> [Problem to solve]
Copy exactly the lines from the start of the data below through the one that carries "Simulated; not a measurement.", and only those.

==== Data extract ====

assumed further step, and would be higher if that is quicker."]}}, "log10_rate_of_the_fastest_reaction_per_site_per_second": {"r²SCAN+rVV10": [-19.1, -17.8, -16.9], "rev-vdW-DF2": [-20.4, -18.8, -17.7], "optB88-vdW": [-17.9, -16.8, -16.0], "HSE06-D3(BJ)": [-20.7, -19.1, -17.9], "ωB97M-V": [-21.1, -19.4, -18.2], "spread": [3.2, 2.6, 2.2]}}}, "inhibitor_on_the_clean_surfaces": {"Ru(0001)": {"cell": "1.01 nm², 64 atoms before the gas, 3×3 k-points and 510 eV", "whole_molecule": {"held_by": "3 bonds between its C and the face's Ru and 1 bond between its N and the face's Ru", "shortest_distances_Å": {"its C to the face's Ru": 2.15, "its N to the face's Ru": 2.27}, "its_most_stretched_bond": "C–C, by 4%", "bader_charge_of_the_bound_molecule_e": -0.35, "binding_energy_eV": {"r²SCAN+rVV10": -3.63, "rev-vdW-DF2": -3.11, "optB88-vdW": -2.86, "spread": "0.77 eV (21%)"}, "vibrations": "calculated", "desorption": {"log10_prefactor_per_second_at_250_C": 20.0, "log10_rate_constant_per_second": {"r²SCAN+rVV10": [-23.2, -14.9, -9.3], "rev-vdW-DF2": [-17.1, -9.9, -5.2], "optB88-vdW": [-14.1, -7.5, -3.1], "spread": [9.1, 7.4, 6.2]}}}, "fastest_reaction_by_r²SCAN+rVV10_at_250_C": {"equation": "PhNMe₂ → C₈H₁₀N* + H*, by C–H scission", "doubts": ["Some of these results are doubtful; see the notes after them."], "sort": "scission of one of its C–H bonds", "lengths_at_its_top_Å": {"C–H, parting": 1.44}, "bader_charge_of_the_gas's_atoms_at_its_end_e": -0.87, "barrier_eV": {"r²SCAN+rVV10": 0.75, "rev-vdW-DF2": 0.73, "optB88-vdW": 0.82, "spread": "0.09 eV (12%)"}, "top_eV": {"r²SCAN+rVV10": -2.87, "rev-vdW-DF2": -2.39, "optB88-vdW": -2.04, "spread": "0.83 eV (29%)"}, "reaction_energy_eV": {"r²SCAN+rVV10": -3.85, "rev-vdW-DF2": 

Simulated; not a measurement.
{"material": "Ta(110) on CaO(110) (rock salt structure)", "family": "metal films on oxides and halides", "design": {"metal": "Ta(110)", "substrate": "CaO(110)"}, "interface": "Ta(110) on CaO(110) (rock salt structure)", "metal_structure": "bcc", "model": "A clean film on a clean face, at 0 K. It is strained to a common cell with at least six of its atoms to a layer, and never to a smaller one or a multiple of that, even where the two lattices match, so it usually meets the face at many different sites. The work of adhesion is the work to part them, or twice the metal's surface energy if that is less. The contact angle follows from it by the Young–Dupré equation.", "method": "r²SCAN+rVV10 with PAW at 450 eV, in the DFT code. The learned potential PET-MAD searched for the face's reconstruction and the film's placing, and DFT relaxed the lowest that it found, with the ceramic's lower half held and the film's outer layers rigid. There is no dipole correction. Each material's crystal and surface energy, and an insulator's band edges, were calculated once beforehand, and aren't among this design's timed runs.", "check_against_measurements": {"summary": "The work of adhesion was compared with published wetting, mostly read at second hand (Harding 1970, Ogino 1973, Li 1992, Gladkikh 2015, and others). Nearly all is of liquid drops, whose works were divided by 0.78, the median ratio of the liquids' measured tensions to the calculated surface energies. On 46 pairs, changes were 0.73 J/m² off, against 0.84 for predicting none, but changes of substrate alone were no better than predicting none, and Fe, Co and Ni on silica came out about 1 J/m² too low. So the least change is supported only for a change of metal. A single contact angle, fitted to all pairs, does better, at 0.60. Pairs that reacted in the laboratory were left out, though some are allowed here, such as Ti on MgO. The angle was not scored, and the height and the barrier are unchecked. Three pairs that were found later, on Y₂O₃ and BaTiO₃, were missed by 0.4 to 0.6 J/m², and leave those figures nearly as they are. Only 16 of the listed crystals were compared, so the rest are unchecked, as are films of Sb, Bi and compounds.", "properties": {"work of adhesion": {"bar": "missed, with an error in a change of 0.73 J/m² where at most 0.45 was allowed, and 73% of signs right where 80% were needed", "least_change_taken_as_resolved": "0.8 J/m²"}}, "failed": {"a work of adhesion's change between two substrates": "an error in a change of 0.68 J/m², against a bar of 0.45 and 0.60 for predicting no change"}}, "known_limit": "The work to part is the strained film's, while the metal's surface energy is the unstrained one. The contact angle, the cap on the work of adhesion and any interface energy therefore mix the two, and may be biased where the strain changes the film's area by over 5%, as it does in this cell. The size of that bias wasn't calculated.", "work_of_adhesion_J_per_m2": 2.38, "work_to_part_J_per_m2": 2.38, "work_to_part_before_sides_relax_J_per_m2": 3.45, "work_to_part_by_PET_MAD_J_per_m2": 2.15, "given_back_as_sides_relax_J_per_m2": {"film": 0.95, "ceramic": 0.12}, "contact_angle_degrees": 100, "metal_surface_energy_J_per_m2": 2.86, "ceramic_surface_energy_mean_of_both_faces_J_per_m2": 1.89, "first_layer_above_highest_ceramic_atom_angstrom": 2.35, "first_layer_to_nearest_ceramic_atom": {"Ta–Ca": {"least_angstrom": 3.11, "mean_angstrom": 3.15, "film_atoms": 6, "film_atoms_near_the_least": 6, "near_means_within_angstrom": 0.35}, "Ta–O": {"least_angstrom": 2.04, "mean_angstrom": 2.91, "film_atoms": 6, "film_atoms_near_the_least": 3, "near_means_within_angstrom": 0.35}}, "in_the_top_angstrom_of_a_cell_of_the_bare_face": "1 Ca and 1 O", "area_angstrom2": 48.5, "film_principal_strains": [0.0256, 0.0256], "angle_as_laid_between_film_shortest_in_plane_bond_and_face_shortest_repeat_degrees": 15.8, "k_mesh": [4, 3, 1], "electron_barrier_with_HSE06_edges_eV": 1.2, "ceramic_HSE06_gap_on_its_mesh_eV": 5.31, "barrier_range_over_the_middle_atoms_eV": 0.42, "barrier_definition": "The bulk's HSE06 conduction edge, lined up on the electrostatic potential at the slab's middle atoms, less the slab's r²SCAN+rVV10 Fermi level. The range is the span of those atoms' line-ups. That span is between single sites of a thin, relaxed slab, and isn't the mean's error. In 173 test designs the innermost atoms alone moved the mean by at most about 0.25 eV.", "bulk_HSE06_and_r2SCAN_edges_seconds_on_16_CPUs": 8, "structure_relaxed_by_PET_MAD": {"cell_angstrom": [[3.38, 4.78, 0.0], [-6.76, 4.78, 0.0], [0.0, 0.0, 27.08]], "elements": ["Ca", "Ca", "Ca", "O", "O", "O", "Ca", "Ca", "Ca", "O", "O", "O", "Ca", "Ca", "Ca", "O", "O", "O", "Ca", "Ca", "Ca", "O", "O", "O", "Ca", "Ca", "Ca", "O", "O", "O", "Ta", "Ta", "Ta", "Ta", "Ta", "Ta", "Ta", "Ta", "Ta", "Ta", "Ta", "Ta", "Ta", "Ta", "Ta", "Ta", "Ta", "Ta", "Ta", "Ta", "Ta", "Ta", "Ta", "Ta"], "positions_angstrom": [[-1.693, 7.17, 5.5], [1.687, 2.391, 5.5], [-1.693, 2.391, 5.5], [-1.689, 4.779, 5.531], [-5.069, 4.779, 5.531], [1.691, 4.779, 5.531], [-3.379, 4.778, 7.042], [-3.379, 9.558, 7.042], [0.001, 4.778, 7.042], [-3.38, 7.17, 7.043], [-0.001, 2.39, 7.043], [-0.001, 7.17, 7.043], [-1.69, 7.17, 8.796], [1.69, 2.39, 8.796], [-1.69, 2.39, 8.796], [-1.69, 4.78, 8.796], [-5.07, 4.78, 8.796], [1.69, 4.78, 8.796], [-3.397, 4.78, 10.484], [-6.741, 4.782, 10.485], [0.001, 4.781, 10.474], [-3.38, 7.171, 10.483], [0.014, 2.403, 10.474], [-0.015, 7.158, 10.474], [-1.696, 7.146, 12.101], [1.699, 2.415, 12.1], [-1.687, 2.392, 12.036], [-1.753, 4.734, 12.18], [-5.07, 4.784, 12.216], [1.75, 4.832, 12.178], [1.977, 4.953, 14.176], [3.585, 7.471, 14.857], [1.402, 9.388, 14.18], [-1.69, 9.561, 14.238], [-0.208, 6.872, 14.859], [0.002, 11.951, 14.847], [2.749, 3.98, 16.931], [4.574, 6.316, 16.999], [1.689, 7.174, 16.899], [-1.194, 8.035, 16.995], [3.378, 9.562, 16.86], [0.628, 10.37, 16.936], [2.25, 5.58, 19.25], [3.94, 7.969, 19.25], [1.123, 8.766, 19.25], [-1.693, 9.563, 19.25], [-0.567, 6.376, 19.25], [-0.004, 11.952, 19.25], [2.813, 3.986, 21.58], [4.503, 6.376, 21.58], [1.686, 7.173, 21.58], [-1.13, 7.969, 21.58], [3.376, 9.563, 21.58], [0.56, 10.359, 21.58]]}, "structure_relaxed_by_DFT": {"cell_angstrom": [[3.38, 4.78, 0.0], [-6.76, 4.78, 0.0], [0.0, 0.0, 27.08]], "elements": ["Ca", "Ca", "Ca", "O", "O", "O", "Ca", "Ca", "Ca", "O", "O", "O", "Ca", "Ca", "Ca", "O", "O", "O", "Ca", "Ca", "Ca", "O", "O", "O", "Ca", "Ca", "Ca", "O", "O", "O", "Ta", "Ta", "Ta", "Ta", "Ta", "Ta", "Ta", "Ta", "Ta", "Ta", "Ta", "Ta", "Ta", "Ta", "Ta", "Ta", "Ta", "Ta", "Ta", "Ta", "Ta", "Ta", "Ta", "Ta"], "positions_angstrom": [[-1.693, 7.17, 5.5], [1.687, 2.391, 5.5], [-1.693, 2.391, 5.5], [-1.689, 4.779, 5.531], [-5.069, 4.779, 5.531], [1.691, 4.779, 5.531], [-3.379, 4.778, 7.042], [-3.379, 9.558, 7.042], [0.001, 4.778, 7.042], [-3.38, 7.17, 7.043], [-0.001, 2.39, 7.043], [-0.001, 7.17, 7.043], [-1.69, 7.17, 8.796], [1.69, 2.39, 8.796], [-1.69, 2.39, 8.796], [-1.69, 4.78, 8.796], [-5.07, 4.78, 8.796], [1.69, 4.78, 8.796], [-3.402, 4.78, 10.487], [-6.739, 4.78, 10.487], [-0.001, 4.78, 10.495], [-3.38, 7.17, 10.457], [0.009, 2.411, 10.447], [-0.01, 7.149, 10.447], [-1.696, 7.141, 12.083], [1.694, 2.419, 12.083], [-1.69, 2.39, 12.018], [-1.769, 4.728, 12.161], [-5.071, 4.78, 12.159], [1.766, 4.832, 12.16], [2.07, 4.967, 14.172], [3.614, 7.567, 14.842], [1.304, 9.373, 14.174], [-1.692, 9.56, 14.202], [-0.24, 6.774, 14.842], [-0.002, 11.951, 14.817], [2.776, 3.99, 16.884], [4.556, 6.324, 16.918], [1.687, 7.172, 16.82], [-1.18, 8.021, 16.917], [3.378, 9.561, 16.849], [0.6, 10.355, 16.884], [2.251, 5.579, 19.126], [3.941, 7.969, 19.126], [1.124, 8.765, 19.126], [-1.692, 9.562, 19.126], [-0.566, 6.376, 19.126], [-0.002, 11.952, 19.126], [2.814, 3.986, 21.456], [4.504, 6.376, 21.456], [1.688, 7.172, 21.456], [-1.129, 7.969, 21.456], [3.377, 9.562, 21.456], [0.561, 10.359, 21.456]]}, "run_times": ["search of a film's placings with PET-MAD (54 atoms): 35 s on 16 vCPUs (AMD EPYC).", "r²SCAN+rVV10 relaxation of a slab, 5 runs (24 to 54 atoms): 21 to 180 s each on 16 vCPUs (AMD EPYC).", "r²SCAN+rVV10 levels of a slab (54 atoms): 32 s on 16 vCPUs (AMD EPYC)."]}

====

> [Finished task]
assumed further step, and would be higher if that is quicker."]}}, "log10_rate_of_the_fastest_reaction_per_site_per_second": {"r²SCAN+rVV10": [-19.1, -17.8, -16.9], "rev-vdW-DF2": [-20.4, -18.8, -17.7], "optB88-vdW": [-17.9, -16.8, -16.0], "HSE06-D3(BJ)": [-20.7, -19.1, -17.9], "ωB97M-V": [-21.1, -19.4, -18.2], "spread": [3.2, 2.6, 2.2]}}}, "inhibitor_on_the_clean_surfaces": {"Ru(0001)": {"cell": "1.01 nm², 64 atoms before the gas, 3×3 k-points and 510 eV", "whole_molecule": {"held_by": "3 bonds between its C and the face's Ru and 1 bond between its N and the face's Ru", "shortest_distances_Å": {"its C to the face's Ru": 2.15, "its N to the face's Ru": 2.27}, "its_most_stretched_bond": "C–C, by 4%", "bader_charge_of_the_bound_molecule_e": -0.35, "binding_energy_eV": {"r²SCAN+rVV10": -3.63, "rev-vdW-DF2": -3.11, "optB88-vdW": -2.86, "spread": "0.77 eV (21%)"}, "vibrations": "calculated", "desorption": {"log10_prefactor_per_second_at_250_C": 20.0, "log10_rate_constant_per_second": {"r²SCAN+rVV10": [-23.2, -14.9, -9.3], "rev-vdW-DF2": [-17.1, -9.9, -5.2], "optB88-vdW": [-14.1, -7.5, -3.1], "spread": [9.1, 7.4, 6.2]}}}, "fastest_reaction_by_r²SCAN+rVV10_at_250_C": {"equation": "PhNMe₂ → C₈H₁₀N* + H*, by C–H scission", "doubts": ["Some of these results are doubtful; see the notes after them."], "sort": "scission of one of its C–H bonds", "lengths_at_its_top_Å": {"C–H, parting": 1.44}, "bader_charge_of_the_gas's_atoms_at_its_end_e": -0.87, "barrier_eV": {"r²SCAN+rVV10": 0.75, "rev-vdW-DF2": 0.73, "optB88-vdW": 0.82, "spread": "0.09 eV (12%)"}, "top_eV": {"r²SCAN+rVV10": -2.87, "rev-vdW-DF2": -2.39, "optB88-vdW": -2.04, "spread": "0.83 eV (29%)"}, "reaction_energy_eV": {"r²SCAN+rVV10": -3.85, "rev-vdW-DF2": 

Simulated; not a measurement.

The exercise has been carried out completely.